→ TASK OBJECTIVE: Please keep to the lines below from the one with "compound, symmetry, system, theory, remark, result" through the one with "Task: estimate the rev-vdW-DF2", and restate them word for word, ends included.

→ DATA FOR REVIEW:
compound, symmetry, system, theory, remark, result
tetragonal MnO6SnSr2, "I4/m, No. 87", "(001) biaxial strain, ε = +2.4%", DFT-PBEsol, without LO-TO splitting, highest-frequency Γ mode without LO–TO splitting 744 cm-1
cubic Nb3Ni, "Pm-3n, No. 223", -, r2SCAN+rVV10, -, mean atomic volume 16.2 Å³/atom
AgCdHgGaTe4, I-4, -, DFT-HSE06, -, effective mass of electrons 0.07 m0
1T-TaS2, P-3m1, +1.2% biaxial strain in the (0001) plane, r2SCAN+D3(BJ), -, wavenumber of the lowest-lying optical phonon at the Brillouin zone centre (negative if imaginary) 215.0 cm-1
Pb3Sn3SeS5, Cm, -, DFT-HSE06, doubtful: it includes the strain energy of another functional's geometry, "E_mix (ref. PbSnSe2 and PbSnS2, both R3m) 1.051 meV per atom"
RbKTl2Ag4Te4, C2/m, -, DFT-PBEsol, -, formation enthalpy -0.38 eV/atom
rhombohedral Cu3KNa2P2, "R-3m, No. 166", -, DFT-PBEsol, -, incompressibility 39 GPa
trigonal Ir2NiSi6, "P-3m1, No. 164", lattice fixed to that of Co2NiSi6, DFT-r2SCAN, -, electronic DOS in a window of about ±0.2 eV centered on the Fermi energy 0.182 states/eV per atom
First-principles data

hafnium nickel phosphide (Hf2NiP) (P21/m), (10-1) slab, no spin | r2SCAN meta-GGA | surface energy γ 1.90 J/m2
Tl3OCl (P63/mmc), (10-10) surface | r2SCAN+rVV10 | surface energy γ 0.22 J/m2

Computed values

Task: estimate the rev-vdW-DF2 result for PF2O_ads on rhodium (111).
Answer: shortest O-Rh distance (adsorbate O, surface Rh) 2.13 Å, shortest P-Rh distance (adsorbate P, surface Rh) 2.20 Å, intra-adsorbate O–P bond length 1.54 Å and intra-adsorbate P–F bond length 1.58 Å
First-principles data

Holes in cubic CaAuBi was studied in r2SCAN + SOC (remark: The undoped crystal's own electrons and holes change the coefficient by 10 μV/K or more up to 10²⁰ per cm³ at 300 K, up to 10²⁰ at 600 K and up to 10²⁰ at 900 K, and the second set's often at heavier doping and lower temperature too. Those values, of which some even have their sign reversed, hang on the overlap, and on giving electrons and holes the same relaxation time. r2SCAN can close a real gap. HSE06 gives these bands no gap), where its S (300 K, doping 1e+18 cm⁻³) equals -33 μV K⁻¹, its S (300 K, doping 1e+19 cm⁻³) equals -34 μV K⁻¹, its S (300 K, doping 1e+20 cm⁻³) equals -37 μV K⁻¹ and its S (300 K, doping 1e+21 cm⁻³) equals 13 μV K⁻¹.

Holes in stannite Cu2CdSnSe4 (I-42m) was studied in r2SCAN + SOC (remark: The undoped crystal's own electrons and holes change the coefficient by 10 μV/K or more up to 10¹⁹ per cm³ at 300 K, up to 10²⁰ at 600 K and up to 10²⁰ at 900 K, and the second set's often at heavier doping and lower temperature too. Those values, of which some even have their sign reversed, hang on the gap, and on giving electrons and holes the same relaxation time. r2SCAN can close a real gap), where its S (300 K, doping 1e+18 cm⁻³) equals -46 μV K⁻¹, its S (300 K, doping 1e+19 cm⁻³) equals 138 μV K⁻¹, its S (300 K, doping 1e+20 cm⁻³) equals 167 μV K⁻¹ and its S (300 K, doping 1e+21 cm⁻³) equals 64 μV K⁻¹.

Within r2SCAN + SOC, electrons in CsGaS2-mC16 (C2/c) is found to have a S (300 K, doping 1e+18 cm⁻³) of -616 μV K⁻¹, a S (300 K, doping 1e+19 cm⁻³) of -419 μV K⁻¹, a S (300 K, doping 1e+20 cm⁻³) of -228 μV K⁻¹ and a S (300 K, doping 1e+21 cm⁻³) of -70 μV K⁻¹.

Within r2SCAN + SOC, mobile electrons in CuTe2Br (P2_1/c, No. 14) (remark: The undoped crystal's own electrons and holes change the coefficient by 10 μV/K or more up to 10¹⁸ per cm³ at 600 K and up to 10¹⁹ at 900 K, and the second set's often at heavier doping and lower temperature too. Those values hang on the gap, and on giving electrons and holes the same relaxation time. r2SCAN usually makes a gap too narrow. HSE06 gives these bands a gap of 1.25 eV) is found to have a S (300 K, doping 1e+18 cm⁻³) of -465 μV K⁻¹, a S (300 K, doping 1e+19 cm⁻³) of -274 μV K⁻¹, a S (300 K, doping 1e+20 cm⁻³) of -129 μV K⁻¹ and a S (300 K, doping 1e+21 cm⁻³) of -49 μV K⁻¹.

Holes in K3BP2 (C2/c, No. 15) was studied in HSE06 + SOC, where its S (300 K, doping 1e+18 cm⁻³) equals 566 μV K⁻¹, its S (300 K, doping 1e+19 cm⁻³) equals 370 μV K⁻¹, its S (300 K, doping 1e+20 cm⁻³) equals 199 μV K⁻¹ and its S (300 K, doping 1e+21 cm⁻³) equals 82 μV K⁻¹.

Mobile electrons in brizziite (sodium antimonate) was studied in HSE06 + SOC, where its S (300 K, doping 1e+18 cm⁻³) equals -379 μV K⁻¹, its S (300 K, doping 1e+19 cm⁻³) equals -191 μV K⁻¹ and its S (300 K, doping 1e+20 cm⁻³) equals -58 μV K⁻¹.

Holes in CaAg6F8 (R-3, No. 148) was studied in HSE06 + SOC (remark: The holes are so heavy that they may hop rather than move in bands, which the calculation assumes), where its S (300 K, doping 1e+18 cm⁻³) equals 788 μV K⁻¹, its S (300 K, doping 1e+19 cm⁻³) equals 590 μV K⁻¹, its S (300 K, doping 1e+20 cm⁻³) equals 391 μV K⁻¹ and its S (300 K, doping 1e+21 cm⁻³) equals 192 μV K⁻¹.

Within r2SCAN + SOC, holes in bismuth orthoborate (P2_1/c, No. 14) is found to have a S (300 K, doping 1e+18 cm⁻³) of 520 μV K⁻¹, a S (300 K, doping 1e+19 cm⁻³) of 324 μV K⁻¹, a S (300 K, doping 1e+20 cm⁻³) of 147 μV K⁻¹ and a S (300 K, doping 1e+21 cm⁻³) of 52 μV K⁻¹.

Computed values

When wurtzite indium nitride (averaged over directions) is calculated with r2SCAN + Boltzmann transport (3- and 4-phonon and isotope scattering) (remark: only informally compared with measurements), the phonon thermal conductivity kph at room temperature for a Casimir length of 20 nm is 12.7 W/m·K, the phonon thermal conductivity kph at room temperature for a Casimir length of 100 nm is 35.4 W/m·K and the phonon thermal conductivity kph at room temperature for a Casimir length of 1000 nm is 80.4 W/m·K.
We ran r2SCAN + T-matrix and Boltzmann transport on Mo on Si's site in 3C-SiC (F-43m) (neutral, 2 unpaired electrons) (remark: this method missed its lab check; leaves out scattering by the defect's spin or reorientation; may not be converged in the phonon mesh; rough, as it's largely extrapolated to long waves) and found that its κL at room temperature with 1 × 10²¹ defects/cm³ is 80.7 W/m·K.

---

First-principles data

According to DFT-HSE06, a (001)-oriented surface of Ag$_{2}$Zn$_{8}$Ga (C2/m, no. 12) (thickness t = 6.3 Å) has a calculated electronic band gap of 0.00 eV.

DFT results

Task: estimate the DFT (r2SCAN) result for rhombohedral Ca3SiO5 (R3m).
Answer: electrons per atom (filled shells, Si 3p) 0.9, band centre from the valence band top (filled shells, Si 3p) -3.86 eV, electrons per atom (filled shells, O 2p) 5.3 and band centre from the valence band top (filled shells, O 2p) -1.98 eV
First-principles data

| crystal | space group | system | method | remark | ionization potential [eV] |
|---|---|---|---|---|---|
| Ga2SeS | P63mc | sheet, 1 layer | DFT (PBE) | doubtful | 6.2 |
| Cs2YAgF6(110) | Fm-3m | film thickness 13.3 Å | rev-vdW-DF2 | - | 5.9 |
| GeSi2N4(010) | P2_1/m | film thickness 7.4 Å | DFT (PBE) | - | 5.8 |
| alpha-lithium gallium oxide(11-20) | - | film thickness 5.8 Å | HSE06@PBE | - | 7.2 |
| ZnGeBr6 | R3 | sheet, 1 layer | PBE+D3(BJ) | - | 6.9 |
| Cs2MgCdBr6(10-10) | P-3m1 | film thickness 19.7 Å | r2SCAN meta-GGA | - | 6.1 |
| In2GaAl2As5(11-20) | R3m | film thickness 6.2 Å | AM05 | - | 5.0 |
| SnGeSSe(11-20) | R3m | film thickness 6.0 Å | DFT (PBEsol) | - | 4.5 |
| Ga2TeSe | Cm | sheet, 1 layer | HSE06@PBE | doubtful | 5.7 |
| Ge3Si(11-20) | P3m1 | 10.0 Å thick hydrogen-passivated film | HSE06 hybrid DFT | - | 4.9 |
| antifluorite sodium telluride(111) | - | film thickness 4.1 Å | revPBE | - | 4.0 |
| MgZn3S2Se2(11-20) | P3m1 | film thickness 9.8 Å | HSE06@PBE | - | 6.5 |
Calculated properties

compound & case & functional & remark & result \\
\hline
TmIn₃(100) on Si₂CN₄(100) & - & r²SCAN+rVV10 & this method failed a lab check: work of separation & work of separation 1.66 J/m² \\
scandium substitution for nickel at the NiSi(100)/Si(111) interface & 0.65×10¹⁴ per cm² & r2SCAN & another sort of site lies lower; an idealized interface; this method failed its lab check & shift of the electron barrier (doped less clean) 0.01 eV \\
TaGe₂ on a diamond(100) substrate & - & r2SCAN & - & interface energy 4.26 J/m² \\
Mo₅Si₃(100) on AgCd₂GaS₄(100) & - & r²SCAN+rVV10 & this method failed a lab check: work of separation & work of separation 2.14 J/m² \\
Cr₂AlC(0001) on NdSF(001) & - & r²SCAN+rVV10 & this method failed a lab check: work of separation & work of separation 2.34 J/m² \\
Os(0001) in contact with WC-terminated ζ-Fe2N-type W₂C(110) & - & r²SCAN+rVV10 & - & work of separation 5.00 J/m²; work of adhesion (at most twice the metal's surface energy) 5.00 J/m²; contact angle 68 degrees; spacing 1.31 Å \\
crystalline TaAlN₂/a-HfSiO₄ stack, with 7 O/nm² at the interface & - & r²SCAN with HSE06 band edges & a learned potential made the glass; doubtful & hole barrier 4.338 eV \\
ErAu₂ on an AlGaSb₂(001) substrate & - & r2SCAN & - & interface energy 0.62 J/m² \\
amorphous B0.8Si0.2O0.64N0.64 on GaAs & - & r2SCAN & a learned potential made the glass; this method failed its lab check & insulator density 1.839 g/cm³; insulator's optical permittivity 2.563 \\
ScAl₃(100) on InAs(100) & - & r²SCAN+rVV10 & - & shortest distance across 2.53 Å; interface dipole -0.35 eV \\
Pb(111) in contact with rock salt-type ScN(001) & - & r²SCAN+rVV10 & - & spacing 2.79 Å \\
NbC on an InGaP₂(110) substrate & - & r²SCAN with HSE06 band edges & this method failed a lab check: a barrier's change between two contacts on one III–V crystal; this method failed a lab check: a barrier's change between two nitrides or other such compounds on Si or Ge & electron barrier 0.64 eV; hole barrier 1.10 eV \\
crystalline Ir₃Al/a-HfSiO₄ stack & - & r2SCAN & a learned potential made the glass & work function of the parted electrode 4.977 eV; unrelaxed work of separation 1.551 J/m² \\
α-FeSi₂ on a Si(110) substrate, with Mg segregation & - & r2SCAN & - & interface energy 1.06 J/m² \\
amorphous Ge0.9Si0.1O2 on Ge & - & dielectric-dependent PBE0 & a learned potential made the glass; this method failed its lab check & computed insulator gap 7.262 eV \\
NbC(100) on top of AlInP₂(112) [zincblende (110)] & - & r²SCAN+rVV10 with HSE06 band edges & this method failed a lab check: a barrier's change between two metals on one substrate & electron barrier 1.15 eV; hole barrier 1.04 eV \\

==

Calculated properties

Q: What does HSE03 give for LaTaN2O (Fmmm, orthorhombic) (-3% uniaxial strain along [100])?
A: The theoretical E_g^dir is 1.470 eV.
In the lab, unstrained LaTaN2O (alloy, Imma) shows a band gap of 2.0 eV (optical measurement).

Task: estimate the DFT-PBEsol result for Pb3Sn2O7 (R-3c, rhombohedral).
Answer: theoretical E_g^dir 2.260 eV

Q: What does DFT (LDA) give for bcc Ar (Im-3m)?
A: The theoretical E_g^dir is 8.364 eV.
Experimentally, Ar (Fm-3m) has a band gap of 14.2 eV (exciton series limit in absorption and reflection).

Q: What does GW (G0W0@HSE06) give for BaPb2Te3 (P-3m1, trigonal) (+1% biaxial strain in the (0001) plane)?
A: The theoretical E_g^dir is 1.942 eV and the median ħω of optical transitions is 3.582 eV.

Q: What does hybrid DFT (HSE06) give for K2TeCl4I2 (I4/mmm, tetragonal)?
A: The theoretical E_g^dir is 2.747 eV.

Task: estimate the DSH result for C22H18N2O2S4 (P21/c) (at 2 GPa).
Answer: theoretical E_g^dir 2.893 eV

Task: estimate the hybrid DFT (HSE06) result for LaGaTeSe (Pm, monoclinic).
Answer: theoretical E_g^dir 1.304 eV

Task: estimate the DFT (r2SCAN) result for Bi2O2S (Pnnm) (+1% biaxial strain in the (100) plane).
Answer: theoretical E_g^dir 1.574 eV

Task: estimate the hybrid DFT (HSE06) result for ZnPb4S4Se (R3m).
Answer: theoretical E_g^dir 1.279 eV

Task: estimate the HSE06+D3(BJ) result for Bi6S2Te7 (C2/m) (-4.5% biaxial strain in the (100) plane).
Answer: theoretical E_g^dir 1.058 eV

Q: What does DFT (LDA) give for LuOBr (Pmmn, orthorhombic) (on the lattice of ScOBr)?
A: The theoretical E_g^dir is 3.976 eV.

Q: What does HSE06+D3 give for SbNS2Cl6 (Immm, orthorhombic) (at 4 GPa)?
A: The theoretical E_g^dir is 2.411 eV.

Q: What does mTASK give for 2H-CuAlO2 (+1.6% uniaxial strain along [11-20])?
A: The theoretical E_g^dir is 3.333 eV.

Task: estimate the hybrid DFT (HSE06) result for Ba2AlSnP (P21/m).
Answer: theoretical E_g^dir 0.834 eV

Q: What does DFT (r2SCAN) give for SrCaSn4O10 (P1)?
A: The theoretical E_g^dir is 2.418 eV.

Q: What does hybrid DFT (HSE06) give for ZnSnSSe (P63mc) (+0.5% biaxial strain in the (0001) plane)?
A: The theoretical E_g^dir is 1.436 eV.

→ THE ANSWER:
compound, symmetry, system, theory, remark, result
tetragonal MnO6SnSr2, "I4/m, No. 87", "(001) biaxial strain, ε = +2.4%", DFT-PBEsol, without LO-TO splitting, highest-frequency Γ mode without LO–TO splitting 744 cm-1
cubic Nb3Ni, "Pm-3n, No. 223", -, r2SCAN+rVV10, -, mean atomic volume 16.2 Å³/atom
AgCdHgGaTe4, I-4, -, DFT-HSE06, -, effective mass of electrons 0.07 m0
1T-TaS2, P-3m1, +1.2% biaxial strain in the (0001) plane, r2SCAN+D3(BJ), -, wavenumber of the lowest-lying optical phonon at the Brillouin zone centre (negative if imaginary) 215.0 cm-1
Pb3Sn3SeS5, Cm, -, DFT-HSE06, doubtful: it includes the strain energy of another functional's geometry, "E_mix (ref. PbSnSe2 and PbSnS2, both R3m) 1.051 meV per atom"
RbKTl2Ag4Te4, C2/m, -, DFT-PBEsol, -, formation enthalpy -0.38 eV/atom
rhombohedral Cu3KNa2P2, "R-3m, No. 166", -, DFT-PBEsol, -, incompressibility 39 GPa
trigonal Ir2NiSi6, "P-3m1, No. 164", lattice fixed to that of Co2NiSi6, DFT-r2SCAN, -, electronic DOS in a window of about ±0.2 eV centered on the Fermi energy 0.182 states/eV per atom
First-principles data

hafnium nickel phosphide (Hf2NiP) (P21/m), (10-1) slab, no spin | r2SCAN meta-GGA | surface energy γ 1.90 J/m2
Tl3OCl (P63/mmc), (10-10) surface | r2SCAN+rVV10 | surface energy γ 0.22 J/m2

Computed values

Task: estimate the rev-vdW-DF2 result for PF2O_ads on rhodium (111).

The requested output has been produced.